If the frequency of light in a photoelectric experiment is doubled the stopping potential will

To solve the problem, we will use Einstein's photoelectric equation, which relates the stopping potential to the frequency of incident light and the work function of the material. ### Step-by-Step Solution: 1. **Understand the Photoelectric Equation**: The photoelectric equation is given by: \[ E \cdot V_0 = h \nu - \phi_0 \] where: - \(E\) is the charge of an electron, - \(V_0\) is the stopping potential, - \(h\) is Planck's constant, - \(\nu\) is the frequency of the incident light, - \(\phi_0\) is the work function of the material. 2. **Initial Condition**: Let the initial frequency of light be \(\nu\).
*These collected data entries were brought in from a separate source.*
Calculated properties

crystal & space group & case & theory & result & experiment \\
\hline
Ni4Al & I4/m & - & r²SCAN+rVV10 & volume 11 A^3/atom & - \\
Hf3Zr2Ga3 & P63/mcm, No. 193 & - & DFT (r2SCAN) & ΔEf -0.5 eV/atom & - \\
Ca3PbTe4 & Cmmm & (010) surface & r²SCAN+rVV10 & surface energy σ 0.4 J/m² & - \\
Ho2WO6 & P2/c, No. 13 & (21-1) surface plane & DFT (r2SCAN) & surface energy σ 1.1 J/m² & - \\
MnFeB2 & Amm2, No. 38 & - & DFT (r2SCAN) & maximum magnetic moment on an individual atom 2.47 μ_B; magnetic polarization J 1.55 T; absolute value of the spin polarization at EF 19 %; FM stabilisation energy against the most favourable competing order 43 meV per magnetic atom & MnFeB2 (alloy, Pnma): saturation moment per atom = 0.6816 μB (magnetometry) \\
PrRhIn & P-62m, No. 189 & (21-31) surface plane & DFT (r2SCAN) & surface energy σ 1.2 J/m² & - \\
Zr2TiN & R-3m, No. 166 & - & DFT (r2SCAN) & ΔEf -0.9 eV/atom & - \\
pyrochlore cadmium pyrotantalate & - & - & r²SCAN+rVV10 & net spin moment 0.0 μ_B/atom & - \\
First-principles data

CaMgCoF$_6$ (P$\bar{3}$1c), at 300 K
functional: r²SCAN+U
phonon frequency below which 50% of the heat is carried: 66 cm-1
phonon frequency below which 90% of the heat is carried: 199 cm-1

ordered ZnSn$_{0.5}$Si$_{0.5}$P$_2$ (I$\bar{4}$), at 600 K
functional: r2SCAN
phonon frequency below which 50% of the heat is carried: 47 cm-1
phonon frequency below which 90% of the heat is carried: 78 cm-1

Gd$_2$HfO$_5$ (Pnma), at 600 K
functional: r2SCAN
phonon frequency below which 50% of the heat is carried: 45 cm-1
phonon frequency below which 90% of the heat is carried: 140 cm-1

La2NTeF (I-4m2), at 600 K
functional: r2SCAN
phonon frequency below which 50% of the heat is carried: 57 cm-1
phonon frequency below which 90% of the heat is carried: 322 cm-1

YMnTeO$_6$ (C2/c), at 600 K
functional: r²SCAN+U
phonon frequency below which 50% of the heat is carried: 75 cm-1
phonon frequency below which 90% of the heat is carried: 204 cm-1

LaYO$_2$Te (I4mm), at 600 K
functional: r2SCAN
phonon frequency below which 50% of the heat is carried: 74 cm-1
phonon frequency below which 90% of the heat is carried: 392 cm-1

Sr3CdPtO6 (R-3c), at 300 K
functional: r2SCAN
phonon frequency below which 50% of the heat is carried: 62 cm-1
phonon frequency below which 90% of the heat is carried: 165 cm-1

SrTiO$_3$ (P2$_1$/m), at 300 K
functional: r2SCAN
phonon frequency below which 50% of the heat is carried: 59 cm-1
phonon frequency below which 90% of the heat is carried: 315 cm-1

Na2Li2B2O5 (Cmcm), at 300 K
functional: r2SCAN
phonon frequency below which 50% of the heat is carried: 124 cm-1
phonon frequency below which 90% of the heat is carried: 291 cm-1

LiGeBO$_4$ (I$\bar{4}$), at 600 K
functional: r2SCAN
phonon frequency below which 50% of the heat is carried: 87 cm-1
phonon frequency below which 90% of the heat is carried: 185 cm-1

Lu$_2$GeO$_5$ (C2/c), at 300 K
functional: r2SCAN
phonon frequency below which 50% of the heat is carried: 45 cm-1
phonon frequency below which 90% of the heat is carried: 166 cm-1

SbOSe (C2), at 300 K
functional: r²SCAN+rVV10
phonon frequency below which 50% of the heat is carried: 40 cm-1
phonon frequency below which 90% of the heat is carried: 163 cm-1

The stopping potential corresponding to this frequency is \(V_0\). Thus, we can write: \[ E \cdot V_0 = h \nu - \phi_0 \quad \text{(Equation 1)} \] 3. **Doubling the Frequency**: Now, if the frequency of light is doubled, we have: \[ \nu' = 2\nu \] The new stopping potential will be \(V_0'\). According to the photoelectric equation, we can write: \[ E \cdot V_0' = h (2\nu) - \phi_0 \quad \text{(Equation 2)} \] 4. **Substituting and Rearranging**: From Equation 2, we have: \[ E \cdot V_0' = 2h \nu - \phi_0 \] Now, we can express \(V_0'\) in terms of \(V_0\): \[ E \cdot V_0' = 2(h \nu - \phi_0) + \phi_0 \] We can substitute \(E \cdot V_0\) from Equation 1 into this equation: \[ E \cdot V_0' = 2(E \cdot V_0) + \phi_0 \] 5. **Dividing the Equations**: Now, we can divide Equation 2 by Equation 1: \[ \frac{E \cdot V_0'}{E \cdot V_0} = \frac{2h \nu - \phi_0}{h \nu - \phi_0} \] Simplifying this gives: \[ \frac{V_0'}{V_0} = \frac{2h \nu - \phi_0}{h \nu - \phi_0} \] 6. **Analyzing the Result**: We can simplify this further. The right-hand side can be expressed as: \[ \frac{V_0'}{V_0} = 2 + \frac{\phi_0}{h \nu - \phi_0} \] Since \(\phi_0\) is positive and \(h \nu > \phi_0\) (for photoelectric emission to occur), the term \(\frac{\phi_0}{h \nu - \phi_0}\) is also positive. 7. **Conclusion**: Therefore, we conclude that: \[ V_0' > 2V_0 \] This means that the stopping potential when the frequency is doubled is greater than double the original stopping potential. ### Final Answer: The stopping potential will be greater than double when the frequency of light is doubled.